Your assignment —
Please answer these questions from the namespaces post:
1. By what time do "these guys" need namespaces well-defined?
2. Whose plea for a conservative approach to namespaces does Sam Hunting buy?
3. Whose example comes to mind as raising serious validation issues?

Supplied text —
┌──
Re: Namespaces, the universe, and everything

On Fri, 20 Jun 1997, Sam Hunting wrote:

> Tim Bray writes:
> 
> > >Perhaps in a future revision process DTDs will transmogrify, and
> > >son-of-8879 will have a much more ambitious world-view as to what
> > >constitutes a markup declaration.  In the meantime, these guys are
> > >convinced that they need namespaces and they need them well-defined
> > >by Q4 '97, and we shouldn't tell them that they can't have them.
> 
> Well, then *this* is the fundamental requirement, then, isn't it?

It certainly appears so -- an essentially external process has deemed a
protean notion yclept "namespace" to be a Good Thing To Have On Hand ASAP. 
The issue, then, is the syntactic machinery to permit this. 

> I buy David Durand's plea for a conservative approch to the namespaces
> issue. 

I'll add my Me Too. Assuming that *some* syntactic device will have to be
invented, I would prefer that it (a) be least invasive in terms of the
appropriate changes in SGML-bis, (b) not be *limited* to 97q4 "namespaces"
in its overt syntactic function.

In fact, the syntactic requirements appear to be relatively orthogonal to
the whole business of why namespaces are so urgent. If it were just a
matter of associating a "wider context" to an element -- typically for
semantic purposes -- the AF solution via attributes *is* an answer. This
can't be the problem. 

Rather, the problem seems to be how to "uniquify" GIs in contexts where
name clashes can't be ruled out. Quite apart from the serious validation
issues raised (Paul Grosso's AAP example comes to mind), there's also the
chance that the app downstream from the parser, i.e. the "semantic
engine", will get confused too. Hey, waitaminnit.  Preventing that is
supposed to be a raison d'etre of SGML... So, what are we *really* talking
about here when we say that "name clashes can't be ruled out"? IOW, *why*
can't they ruled out? 

It appears that the Canonical Problem is not inclusion of data from
multiple domains. It's such inclusion *on an ad hoc basis*; this is what
forces the need for syntactic distinguishability in the instance. We're
talking about a syntactically explicit Cut'N'Paste mechanism. It may help,
then, to work backwards from a standard SGML answer to this, notations
and (external) entities, and cast this as what happens when you inline
such a notated entity.
└──
Dataset excerpts —
┌──
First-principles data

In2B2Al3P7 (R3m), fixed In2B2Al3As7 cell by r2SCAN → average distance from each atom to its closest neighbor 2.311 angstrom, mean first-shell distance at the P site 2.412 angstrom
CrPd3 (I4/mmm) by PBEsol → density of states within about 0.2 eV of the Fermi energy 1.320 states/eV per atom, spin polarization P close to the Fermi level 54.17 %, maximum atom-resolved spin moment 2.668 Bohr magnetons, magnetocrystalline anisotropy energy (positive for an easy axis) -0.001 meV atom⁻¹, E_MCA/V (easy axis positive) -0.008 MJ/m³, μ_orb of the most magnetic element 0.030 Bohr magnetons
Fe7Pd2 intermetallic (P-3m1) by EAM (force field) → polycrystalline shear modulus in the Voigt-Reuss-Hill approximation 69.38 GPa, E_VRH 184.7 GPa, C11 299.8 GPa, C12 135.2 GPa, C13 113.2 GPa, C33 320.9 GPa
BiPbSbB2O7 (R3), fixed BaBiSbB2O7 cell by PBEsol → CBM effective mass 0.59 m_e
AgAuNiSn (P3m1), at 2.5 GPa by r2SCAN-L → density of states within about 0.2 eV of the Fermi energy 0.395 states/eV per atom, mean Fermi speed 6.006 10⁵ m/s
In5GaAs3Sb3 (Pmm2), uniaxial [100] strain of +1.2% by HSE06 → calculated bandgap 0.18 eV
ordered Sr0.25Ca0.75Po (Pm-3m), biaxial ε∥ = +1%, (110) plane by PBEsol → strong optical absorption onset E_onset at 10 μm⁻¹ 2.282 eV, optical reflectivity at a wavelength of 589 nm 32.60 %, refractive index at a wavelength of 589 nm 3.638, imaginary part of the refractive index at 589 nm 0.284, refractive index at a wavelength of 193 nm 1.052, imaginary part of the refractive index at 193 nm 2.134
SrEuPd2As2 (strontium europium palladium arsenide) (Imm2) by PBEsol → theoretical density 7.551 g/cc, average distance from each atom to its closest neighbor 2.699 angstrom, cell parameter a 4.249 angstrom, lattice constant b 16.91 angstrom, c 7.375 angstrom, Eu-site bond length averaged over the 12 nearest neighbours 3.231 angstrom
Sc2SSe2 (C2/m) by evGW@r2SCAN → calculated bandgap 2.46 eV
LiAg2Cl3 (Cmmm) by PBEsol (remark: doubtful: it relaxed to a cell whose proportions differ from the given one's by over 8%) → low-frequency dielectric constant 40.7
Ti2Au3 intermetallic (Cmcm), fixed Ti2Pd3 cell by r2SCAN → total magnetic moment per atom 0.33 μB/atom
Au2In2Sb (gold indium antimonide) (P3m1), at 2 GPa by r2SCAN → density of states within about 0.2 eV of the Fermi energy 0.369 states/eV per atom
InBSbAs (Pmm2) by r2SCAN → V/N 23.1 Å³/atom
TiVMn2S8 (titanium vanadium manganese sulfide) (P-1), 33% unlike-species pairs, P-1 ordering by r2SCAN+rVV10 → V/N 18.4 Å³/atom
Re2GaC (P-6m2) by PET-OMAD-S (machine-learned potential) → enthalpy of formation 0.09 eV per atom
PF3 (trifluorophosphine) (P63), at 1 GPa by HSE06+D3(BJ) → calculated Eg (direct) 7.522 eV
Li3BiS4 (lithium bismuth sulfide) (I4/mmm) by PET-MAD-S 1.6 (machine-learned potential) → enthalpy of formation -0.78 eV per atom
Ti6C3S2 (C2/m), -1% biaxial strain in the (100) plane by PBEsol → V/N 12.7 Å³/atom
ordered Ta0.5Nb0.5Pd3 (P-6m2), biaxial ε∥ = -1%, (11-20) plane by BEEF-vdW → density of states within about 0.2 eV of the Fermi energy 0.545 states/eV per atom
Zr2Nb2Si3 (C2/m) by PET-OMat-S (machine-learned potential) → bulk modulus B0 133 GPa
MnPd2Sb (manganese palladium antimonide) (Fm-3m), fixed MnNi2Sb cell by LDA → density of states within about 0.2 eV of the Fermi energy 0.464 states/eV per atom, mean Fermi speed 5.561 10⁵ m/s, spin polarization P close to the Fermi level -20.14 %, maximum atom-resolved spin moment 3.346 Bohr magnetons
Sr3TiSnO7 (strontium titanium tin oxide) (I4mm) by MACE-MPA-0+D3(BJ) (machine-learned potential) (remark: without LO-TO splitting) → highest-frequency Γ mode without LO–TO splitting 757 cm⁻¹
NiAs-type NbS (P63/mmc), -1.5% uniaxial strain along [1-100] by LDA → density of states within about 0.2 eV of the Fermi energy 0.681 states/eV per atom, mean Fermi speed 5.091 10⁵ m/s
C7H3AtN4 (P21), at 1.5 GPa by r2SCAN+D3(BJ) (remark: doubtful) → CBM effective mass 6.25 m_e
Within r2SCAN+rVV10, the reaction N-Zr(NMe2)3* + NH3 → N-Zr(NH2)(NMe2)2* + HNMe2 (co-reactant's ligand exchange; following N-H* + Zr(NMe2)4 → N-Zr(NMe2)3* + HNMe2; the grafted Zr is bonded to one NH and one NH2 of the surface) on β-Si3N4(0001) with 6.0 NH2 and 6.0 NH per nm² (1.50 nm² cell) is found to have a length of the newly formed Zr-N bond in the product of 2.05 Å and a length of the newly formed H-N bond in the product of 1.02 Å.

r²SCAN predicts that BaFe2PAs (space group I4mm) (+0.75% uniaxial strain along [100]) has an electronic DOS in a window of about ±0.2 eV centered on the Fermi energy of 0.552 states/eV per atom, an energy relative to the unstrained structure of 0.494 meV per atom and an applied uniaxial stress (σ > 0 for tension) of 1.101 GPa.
└──
Response area —
1. By Q4 '97.
2. David Durand's.
3. Paul Grosso's (his AAP example).